_ACTION ITEM:_ According to the text about The Bernie Project and Bali, which two people both think the writer is soft?

_SELECTED TEXT:_
════════════════════
I then started plotting out The Bernie Project, which at first was just the project's code name, but after trying out a few other names, The Bernie Project stuck. I love it, some of my friends love it, some of my friends don't love it. I'll tell you why I love it, it's a constant reminder for me why I'm doing what I'm doing. When I hear Bernie, I automatically think of Mahadi, which then makes me think of the other kids at the school and how I know they deserve better and how we will make it better.

I don't know how long I'll live in Uganda. I don't know if it will be for 6 months, the rest of my life or somewhere in between. Jack and Josephine both think I'm soft. I'd be willing to say they have a side bet between the two of them to see how long I stay. I'm not sure they realize how stubborn I am. I fully suspect some full on come aparts, when I'm hot, frustrated and things aren't moving as fast as I'd like or someone won't negotiate with me in the market or I'm lost or hungry or thirsty or craving Starbucks or all of the above.

For now this move is to be closer to Mahadi on a more consistent basis. I have no expectations of what will happen with this move. I don't know if he will live with me. I'm not seeking to adopt him. I just know I need to be there.

The Bernie Project will be my primary professional focus beginning in 2014. I will still keep a big toe in the event and meeting planning industry which will give me the opportunity to come back to the States a couple of times a year and execute a couple of fundraising events as well.

I'm really excited about what The Bernie Project has in store for not only the school, but for everyone who comes in contact with the project. The ways to engage with The Bernie Projet are endless and I can't wait to see them all come to fruition.

For all of you who have given your support, thanks! It's going to be one hell of a ride and I look forward to sharing it all with you the good and the bad.

xoxo,

april

Sunday, 3 February 2013

Bali

One of the last mornings I was staying at the Grand Hyatt Bali, I woke up early and headed down to the beach to watch the sun rise. I sat down and noticed a guy standing in the low tide with his camera and tripod. I was very curious about the shots he had captured. But the other thing that was pulling more was the intuitive knowledge that he and I were going to have some sort of exchange. It felt as if he kept looking back at me on the beach. I carried on with meditating and appreciating the sunrise. As he started to gather his equipment and head back towards the beach he veered away from me and I thought no no you're supposed to come and say hello and he redirected his position and headed straight towards me.
════════════════════
_EXTRACTED MATERIAL:_

Values estimated by a neural network:

[ML-DFT-r2SCAN] BiLaO₂I₂ [Pmma], at 300 K: phonon thermal conductivity of the isotopically pure crystal = 2.6 W/(m K)
[ML-DFT-r2SCAN] SrCuSn3 [Cmcm]: free-carrier plasma frequency = 4.7 eV
[ML-r2SCAN with HSE06's shift] amorphous 25.6Sc₂O₃·49.6GeO₂·24.8Al₂O₃ (remark: a learned potential made the glass; this method failed a lab check): predicted band gap energy by the Tauc method = 5.2 eV
[ML-DFT-r2SCAN] beta-GaLiO₂, at 300 K: phonon thermal conductivity of the isotopically pure crystal = 23 W/(m K)
[ML-DFT-r2SCAN] ScV5C6 [C2/m]: K0 = 286 GPa
[ML-r2SCAN with hybrid band edges] a-Ge₀.₇Si₀.₃O₂ on top of InGaAs₂ (remark: a learned potential made the glass; this method failed a lab check): conduction band offset (Ge₀.₇Si₀.₃O₂ minus InGaAs₂) = 2.4 eV
[ML-DFT-r2SCAN] Nb₂NdCsO₇ [P4/mmm]: static εr = 64
[ML-DFT-r2SCAN] Pd₈ZnAlLa₂ [Cmmm]: E_f = -0.8 eV per atom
Surrogate-model predictions (not calculations):

## InSe$_{3}$Fe$_{4}$(211) (P$\bar{4}$3m, No. 215), from the bulk band edges
ML-DFT-r2SCAN results
ionization energy: 5.0 eV

## amorphous 63SiO$_{2}$–23.5Nb$_{2}$O$_{5}$–13.6TiO$_{2}$ (mol%)
ML-DFT-r2SCAN results
remark: a learned potential made the glass
static dielectric constant: 9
(100)-oriented orthorhombic ordered AgS₀.₅Te₀.₅Se surface (space group Cmc2₁) by ML-r2SCAN+rVV10 => ionization energy 5.43 eV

Estimates, from a fitted model

# ML-estimated Debye temperature Θ_D [K]; ML-estimated formation enthalpy [eV per atom]; ML-estimated modulus of elasticity [GPa]
La0.31Lu0.69P: 331 -1.7 139
Mg0.76Al0.24: 386 -0.03 56
Hf5As7Pd9: 233 -0.8 119
Al2Ir2O7: 538 -2.0 300
CuSi3O: 468 -0.57 127
Tl2Mn: 138 0.09 46.7
Si0.8Ge0.2C: 996 -0.29 432
LaGe2Rh2 [#139]: 316 -0.9 167
BaSr2S3: 286 -2.4 76
Er3Pt4Si6: 326 -1.0 184
Sm2AlNi6BiP4: 344 -0.8 165
LaPNi2As: 356 -1.0 166
Cu4SiP10: 454 -0.22 139
Bi0.11PdPb1.89: 156 -0.26 59
Na2BO: 416 -1.4 46.8
ScFeSb: 321 -0.64 126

# A fitted model's guesses for materials that may not exist (not calculations)

When a-WH (atomic ratio W:H = 71:29, density 2.080 g/cm³) is calculated with ML-r2SCAN+rVV10 (remark: a learned potential made the glass), the Young's modulus is 223 GPa.
We ran ML-r2SCAN+rVV10 on a-In$_{31.1}$Si$_{5.4}$Ga$_{2.3}$O$_{61.1}$ (remark: a learned potential made the glass) and found that its Young's modulus is 102 GPa.
When amorphous La56Zr37Te7 oxide is calculated with ML-r2SCAN+rVV10 (remark: a learned potential made the glass), the Young's modulus is 91 GPa.
We ran ML-r2SCAN+rVV10 on a-Si$_{20.3}$Mg$_{15.6}$Al$_{3.1}$O$_{60.9}$ (remark: a learned potential made the glass) and found that its Young's modulus is 93 GPa.
When a-Si$_{26.7}$Ca$_{9.9}$O$_{63.4}$ is calculated with ML-r2SCAN+rVV10 (remark: a learned potential made the glass), the Young's modulus is 66 GPa.
When a-La$_{31.8}$K$_{13.6}$O$_{54.5}$ is calculated with ML-r2SCAN+rVV10 (remark: a learned potential made the glass), the Young's modulus is 54 GPa.
When amorphous iron-tantalum-cobalt-boron (44 at.% Fe, 12 at.% Ta, 6 at.% Co and 38 at.% B) is calculated with ML-r²SCAN (remark: a learned potential made the glass; the modulus is about 15% above a fully relaxed glass's), the Young's modulus is 221 GPa.
We ran ML-r2SCAN+rVV10 on amorphous Te70Nb20W10 oxide (remark: a learned potential made the glass) and found that its Young's modulus is 52 GPa.
We ran ML-r2SCAN+rVV10 on a-Si$_{32}$Sr$_2$O$_{66}$ (remark: a learned potential made the glass) and found that its Young's modulus is 67 GPa.
When a-Si$_{19.8}$Nb$_{11.6}$O$_{68.6}$ is calculated with ML-r2SCAN+rVV10 (remark: a learned potential made the glass), the Young's modulus is 58 GPa.
When amorphous In55B22Al23 oxide is calculated with ML-r2SCAN+rVV10 (remark: a learned potential made the glass), the Young's modulus is 102 GPa.
We ran ML-r2SCAN+rVV10 on amorphous Sn63In23Si9Al5 oxide (remark: a learned potential made the glass) and found that its Young's modulus is 119 GPa.
We ran ML-r2SCAN+rVV10 on amorphous C40Mo39H21 at 2.109 g/cm³ (remark: a learned potential made the glass) and found that its Young's modulus is 207 GPa.
When a-Te$_{21.1}$Ta$_{8.6}$Hf$_{2.2}$O$_{68.1}$ is calculated with ML-r2SCAN+rVV10 (remark: a learned potential made the glass), the Young's modulus is 60 GPa.
When a-Al$_{34.7}$Mg$_{9.8}$O$_{42.7}$N$_{12.8}$ is calculated with ML-r2SCAN+rVV10 (remark: a learned potential made the glass), the Young's modulus is 163 GPa.
When amorphous Bi62Ti33Ge5 oxide is calculated with ML-r2SCAN+rVV10 (remark: a learned potential made the glass), the Young's modulus is 64 GPa.
When a-Bi$_{18.8}$B$_{11.1}$Ti$_{8.4}$O$_{61.7}$ is calculated with ML-r2SCAN+rVV10 (remark: a learned potential made the glass), the Young's modulus is 59 GPa.
When a-Al$_{32.8}$La$_{7.2}$O$_{60}$ is calculated with ML-r2SCAN+rVV10 (remark: a learned potential made the glass), the Young's modulus is 125 GPa.
When a-Mg$_{24.1}$Si$_{20.6}$O$_{35.4}$N$_{19.9}$ is calculated with ML-r2SCAN+rVV10 (remark: a learned potential made the glass), the Young's modulus is 139 GPa.
When a-CoBC (atomic ratio Co:B:C = 49:22:29) is calculated with ML-r²SCAN (remark: a learned potential made the glass; the modulus is about 15% above a fully relaxed glass's), the Young's modulus is 190 GPa.
We ran ML-r2SCAN+rVV10 on a-Zr$_{14.3}$Hf$_{10.8}$Al$_{9.8}$O$_{65}$ (remark: a learned potential made the glass) and found that its Young's modulus is 146 GPa.
We ran ML-r2SCAN+rVV10 on a-Si$_{29.1}$Y$_{10.2}$O$_{35.2}$N$_{25.5}$ (remark: a learned potential made the glass) and found that its Young's modulus is 130 GPa.
We ran ML-r2SCAN+rVV10 on amorphous Ni75Zr17Al8 oxide (remark: a learned potential made the glass) and found that its Young's modulus is 116 GPa.
When a-B$_{25.1}$Hf$_{12.4}$O$_{62.5}$ is calculated with ML-r2SCAN+rVV10 (remark: a learned potential made the glass), the Young's modulus is 71 GPa.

## K (110) in contact with rhombohedral trifluoride-structured AlF3 (11−20)
ML-r2SCAN+rVV10 results
remark: this method failed a lab check
work of separation: 0.52 J/m²

## Al(001) on Pd2Si(10−11) (Fe2P structure)
ML-r2SCAN+rVV10 results
remark: this method failed a lab check
work of separation: 2.57 J/m²

## Cu (111) in contact with CrB-structured YSi (111)
ML-r2SCAN+rVV10 results
remark: this method failed a lab check
work of separation: 2.54 J/m²

## Au (001) in contact with Pd-terminated delafossite-structured PdCoO2 (0001)
ML-r2SCAN+rVV10 results
remark: this method failed a lab check
work of separation: 3.46 J/m²

## TiN (001) in contact with MnP-structured IrSi (011)
ML-r2SCAN+rVV10 results
remark: this method failed a lab check
work of separation: 1.96 J/m²

## CoAl (110) in contact with CrB-structured YSi (010)
ML-r2SCAN+rVV10 results
remark: this method failed a lab check
work of separation: 2.43 J/m²

## Bi (0001) in contact with B-type pentoxide-structured Ta2O5 (111)
ML-r2SCAN+rVV10 results
remark: this method failed a lab check
work of separation: 0.31 J/m²

## CuZn (110) in contact with La-terminated X1 oxyorthosilicate-structured La2SiO5 (010)
ML-r2SCAN+rVV10 results
remark: this method failed a lab check
work of separation: 0.82 J/m²

## Sn (100) in contact with matlockite-structured BiOCl (001)
ML-r2SCAN+rVV10 results
remark: this method failed a lab check
work of separation: 0.30 J/m²

## Pd (001) in contact with TaN-terminated TaN (11−21) (ε-TaN type)
ML-r2SCAN+rVV10 results
remark: this method failed a lab check
work of separation: 3.64 J/m²

## Pb (111) in contact with molybdenum disilicide-structured WSi2 (110)
ML-r2SCAN+rVV10 results
remark: this method failed a lab check
work of separation: 1.51 J/m²

## Fe(110) on CuAlO2(01−12) (delafossite structure)
ML-r2SCAN+rVV10 results
remark: this method failed a lab check
work of separation: 1.80 J/m²

## CuPd (110) in contact with Ru-terminated caesium chloride-structured RuSi (111)
ML-r2SCAN+rVV10 results
remark: this method failed a lab check
work of separation: 3.47 J/m²

## Cu3Au (111) in contact with C40-structured TaSi2 (0001)
ML-r2SCAN+rVV10 results
remark: this method failed a lab check
work of separation: 3.29 J/m²

## Na (110) in contact with Ga2O3 (010) (β-gallia type)
ML-r2SCAN+rVV10 results
remark: this method failed a lab check
work of separation: 1.56 J/m²

## Ba (110) in contact with Sr-terminated cubic perovskite-structured SrVO3 (001)
ML-r2SCAN+rVV10 results
remark: this method failed a lab check
work of separation: 1.08 J/m²

## Ir (001) in contact with Mo-terminated A15-structured Mo3Si (110)
ML-r2SCAN+rVV10 results
remark: this method failed a lab check
work of separation: 5.74 J/m²

## CuAu (101) in contact with rock salt-structured ZrC (110)
ML-r2SCAN+rVV10 results
remark: this method failed a lab check
work of separation: 3.08 J/m²

## Cu (001) in contact with fluorite-structured CaF2 (110)
ML-r2SCAN+rVV10 results
remark: this method failed a lab check
work of separation: 0.53 J/m²

## Ag (001) in contact with Mo-terminated tungsten carbide-structured MoC (0001)
ML-r2SCAN+rVV10 results
remark: this method failed a lab check
work of separation: 2.91 J/m²

## Pt (111) in contact with N-terminated δ-MoN-structured MoN (11−20)
ML-r2SCAN+rVV10 results
remark: this method failed a lab check
work of separation: 1.96 J/m²

## Pt (111) in contact with BaO-terminated cubic perovskite-structured BaTiO3 (001)
ML-r2SCAN+rVV10 results
remark: this method failed a lab check
work of separation: 0.86 J/m²

## RuAl (110) in contact with Al-terminated 312 MAX-structured Ti3AlC2 (0001)
ML-r2SCAN+rVV10 results
remark: this method failed a lab check
work of separation: 3.97 J/m²

## Na (110) in contact with In2O3 (11−20) (corundum type)
ML-r2SCAN+rVV10 results
remark: this method failed a lab check
work of separation: 1.55 J/m²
════════════════════
_ANSWER SPACE:_ Jack and Josephine